Can Chuck Hagel Stop the Pentagon Juggernaut?

by Eric Margolis

Recently by Eric Margolis: Which New War To Fight?

Secretary of Defense is the second most important and the toughest job in the US government after President.

Since the 9/11 attacks, US foreign policy has become highly militarized. The Pentagon today dominates US relations with the rest of the world, not the State Department or CIA.

The Pentagon's 2013 total budget will be $800 billion when all programs, including "black" projects, are included.

This mammoth sum represents almost 50% of the world's total military spending. Add close US allies in Europe, the Mideast, and Asia, and the figure is 80%.

Contrary to what most Americans believe, the US Defense Department is not really about defense of America's shores, but about offensive operations abroad.

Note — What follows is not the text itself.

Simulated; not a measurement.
{"formula": "La4RhGa", "space_group": "C2/c", "property": "Bader charges", "method": {"name": "r²SCAN, with Bader's analysis of the density", "program": "our DFT code", "known_error": "In our tests on over 100 crystals, our DFT code's and VASP's mean charges of an element differed by 0.01 e in the median, and by about 0.3 e at most, in perchlorates, where our DFT code's match a calculation with all the electrons."}, "notes": ["Sites are numbered by element in the order of the structure's list, and are given only where an element's atoms differ by 0.05 e or more.", "A Bader charge is not an oxidation state: in a salt it's usually smaller, and in an alloy it also counts how the atoms share the space.", "Our own script averages the atoms' charges, and gives any maximum of the density on a bond between two like atoms of a non-metal or metalloid to those atoms.", "Electrons between the atoms, as in an electride, count as an atom's unless the density has a maximum there."], "caution": "The crystal's structure or ground state is in some doubt; see the notes after the results.", "values": {"mean_charges_e": {"La": 0.82, "Rh": -1.56, "Ga": -1.72}, "charges_of_unlike_sites_e": {"La1": 0.74, "La2": 0.9}, "mean_basin_volumes_Å3": {"La": 29.4, "Rh": 26.0, "Ga": 34.1}}, "structure": {"cell": {"a": 9.029, "b": 14.28, "c": 6.314, "beta": 119.27}, "sites": [["La", "8f", 0.1211, 0.1892, 0.0823], ["La", "8f", 0.2178, 0.4327, 0.3252], ["Rh", "4e", 0, 0.0059, 0.25], ["Ga", "4e", 0, 0.6225, 0.25]], "relaxed_in": "r²SCAN", "starting_structure": "a calculated one from the Alexandria database"}, "ground_state": {"method": "r²SCAN", "program": "our DFT code", "energy_above_hull_meV_per_atom": 47, "magnetic_order": "ferromagnetic", "kind_of_order_is_decided_in_this_method": false}, "notes_on_the_results": {"notes": ["The remaining notes are on the crystal's structure and ground state.", "The magnetic order is undecided, since the lowest states are too close to rank with confidence. DFT often gives a metal weak moments that the real one lacks, so this one's may not be real."]}, "run_times": {"this_property": ["Our DFT code, r²SCAN single point with Bader charges, 2 runs (12 atoms, 288 k-points, spin-polarised): 2.1 to 2.4 min each on 16 vCPUs (AMD EPYC)."]}}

The US has some 1,000 bases and powerful air, naval and land forces scattered across the globe enforcing the Pax Americana.

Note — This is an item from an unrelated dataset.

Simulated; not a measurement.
{"formula": "Mo6GaGe", "space_group": "Pm-3", "property": "orbital make-up of the electronic states", "method": {"name": "r²SCAN, with Löwdin's projections of the states", "program": "our DFT code", "known_error": "In our tests on 61 crystals, our DFT code and VASP agreed within 0.05 eV on a centre and 1 point on a share nine times in ten, but another choice of orbitals often changes a share by 10 to 60% of itself, and typically moves a centre by 0.1 eV, or by 0.3 for an early metal's d and 0.7 for a metal's p."}, "notes": ["Our DFT code projects the states on free atoms' orbitals, made orthogonal by Löwdin's method, and our own script averages over energy, so counts and shares are approximate.", "A shell's centre is the mean energy of the middle 80% of its filled states, over all its element's atoms, and its marks are the means around their 10% and 90% points. Its count includes its share of the bonds, so a formally empty shell has one too.", "Energies are from the Fermi level, and states are counted down to −17 eV. A shell may have gaps between its marks, so its centre is a mean and needn't be a level. Weight in a distant band can pull a mark far out, and the centre too.", "Densities of states are of both spins, and are converged to about 5%, except beside narrow peaks and in dips. Those at the Fermi level are averaged over about 0.1 eV, so beside a steep edge they take in its tail.", "The rest of the states lies in shells that aren't named, such as most elements' outer s, or in no orbital, as between the atoms. Most metals' empty p shells aren't projected on, so their neighbours' counts and shares take in part of that weight."], "structure": {"cell": {"a": 4.937}, "sites": [["Mo", "6f", 0.2502, 0, 0.5], ["Ga", "1a", 0, 0, 0], ["Ge", "1b", 0.5, 0.5, 0.5]], "relaxed_in": "r²SCAN", "starting_structure": "a calculated one from the Open Quantum Materials Database"}, "values": {"filled_shells": {"Mo 4d": {"electrons_per_atom": 5.3, "centre_eV": -2.91, "lower_mark_eV": -5.3, "upper_mark_eV": -1.0}, "Ga 4s": {"electrons_per_atom": 1.0, "centre_eV": -7.95, "lower_mark_eV": -8.6, "upper_mark_eV": -4.1}, "Ga 4p": {"electrons_per_atom": 2.3, "centre_eV": -3.58, "lower_mark_eV": -5.6, "upper_mark_eV": -1.3}, "Ge 4s": {"electrons_per_atom": 1.2, "centre_eV": -10.27, "lower_mark_eV": -10.8, "upper_mark_eV": -6.4}, "Ge 4p": {"electrons_per_atom": 2.8, "centre_eV": -4.39, "lower_mark_eV": -5.9, "upper_mark_eV": -1.6}}, "states_at_the_fermi_level_per_eV_per_atom": 0.5, "mean_states_per_eV_per_atom_in_ranges_from_the_fermi_level": {"−1.5 to 0 eV": 0.65, "−0.3 to 0 eV": 0.46, "0 to 0.3 eV": 0.49, "0 to 1.5 eV": 0.65}, "shares_at_the_fermi_level_percent": {"Mo 4d": 90, "Ga 4p": 3, "Ge 4p": 3, "the rest": 4}, "states_at_the_fermi_level_per_eV_per_atom_of_its_element": {"Mo 4d": 0.59, "Ga 4s": 0.008, "Ga 4p": 0.12, "Ge 4s": 0.009, "Ge 4p": 0.12}}, "ground_state": {"method": "r²SCAN", "program": "our DFT code", "energy_above_hull_meV_per_atom": 0, "magnetic_order": "none"}, "notes_on_the_results": {"notes": ["Within 1.5 eV of the Fermi level the density of states, per eV and atom and averaged over about 0.1 eV, is highest (1.54) at −1.35 eV. It stays above half of that from −2.08 to −1.07 eV, which reaches beyond those 1.5 eV. Within 1.5 eV of the Fermi level it is lowest (0.28) at −0.85 eV."]}, "run_times": {"this_property": ["Our DFT code, r²SCAN single point with density of states (8 atoms, 7×7×7 k-mesh, 13×13×13 k-mesh for the density of states): 27 s on 4 vCPUs (AMD EPYC)."]}}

Americans are relentlessly bombarded by media and Republicans about alleged dire threats from abroad, conjuring still raw memories of 9/11, though evidence is scanty or absent.

But something remarkable has just occurred in Washington, a place that rarely produces much good news.

President Barack Obama, now in his last term and freed of many political constraints, has challenged powerful vested special interests by naming former US Republican Senator and decorated war veteran Chuck Hagel as Secretary of Defense. Hagel, wounded twice in Vietnam, is the first former enlisted man to head the Pentagon.

On taking office, Hagel called on the US to resume being a "force for good" in the world and avoid "dictating" to other nations. These were breathtaking words after all the Republican claims of "American exceptionalism" – code for world domination.

Washington is notorious for grinding down men in office and thwarting their hopes. The nation's capitol and particularly Congress have been deeply corrupted by special interest money.

Hagel's nomination caused a firestorm among Congressional Republicans who accused Hagel of everything from being anti-Israel and pro-Iranian to accepting money from North Korea.

The former Nebraska senator was slandered, defamed and vilified by fellow Republicans. It was as sickening a display of hypocrisy and pandering as this veteran journalist (and army veteran) has seen.

Verbally warlike senators and congressmen who had dodged national service during the Vietnam War (we call them "chickenhawks") had the nerve to accuse decorated veteran Hagel of being unpatriotic for opposing the disastrous US war against Iraq and for failing to advocate war against Iran.

Behind all this, of course, was the hugely powerful pro-Israel lobby. In official Washington, it is taboo to even say there is an Israel lobby, though in reality everyone knows it dictates Mideast policy to Congress.

When accused some years ago of being insufficiently pro-Israel, the tough-talking Hagel shot back that he was a senator from the US, not Israel. This flaming heresy forever branded Hagel an enemy to the pro-Israel lobby and its ardent Republican supporters.

Obama's appointment of Chuck Hagel was also a stinging slap in the face to Israel's PM Benjamin Netanyahu, who had humiliated Obama and Vice President Joe Biden on numerous occasions and even worked with Republicans to defeat Obama in the last presidential elections.

Hagel must now fend off his foes in Congress and the media while wrestling with sharp cuts in military spending, layoffs of some of the 800,000 civilian Pentagon employees, and delays or cancellations of sacred cow weapons programs like the absurdly expensive F-35 fighter, new aircraft carriers, and anti-missile programs.

The US military-industrial complex has cleverly put arms plants in most US states, assuring that cuts in Pentagon spending will produce howls of national opposition from senators and congressmen.

Still, Secretary Hagel speaks for many moderate Americans, and even for members of the Pentagon and CIA, who want to end America's post-9/11 heavy-handed policies, stop the fear-mongering over so-called "terrorism," and use the mighty US armed forces to help people around the world.

That's the hope. But slowing down the Pentagon juggernaut will be very difficult. Reports say US special forces are now entering Niger and planning to stay on in Afghanistan. Anti-China fever is growing at a time when the US must work out a way to peacefully manage China's rising power.

Secretary Hagel will have his work cut out for him.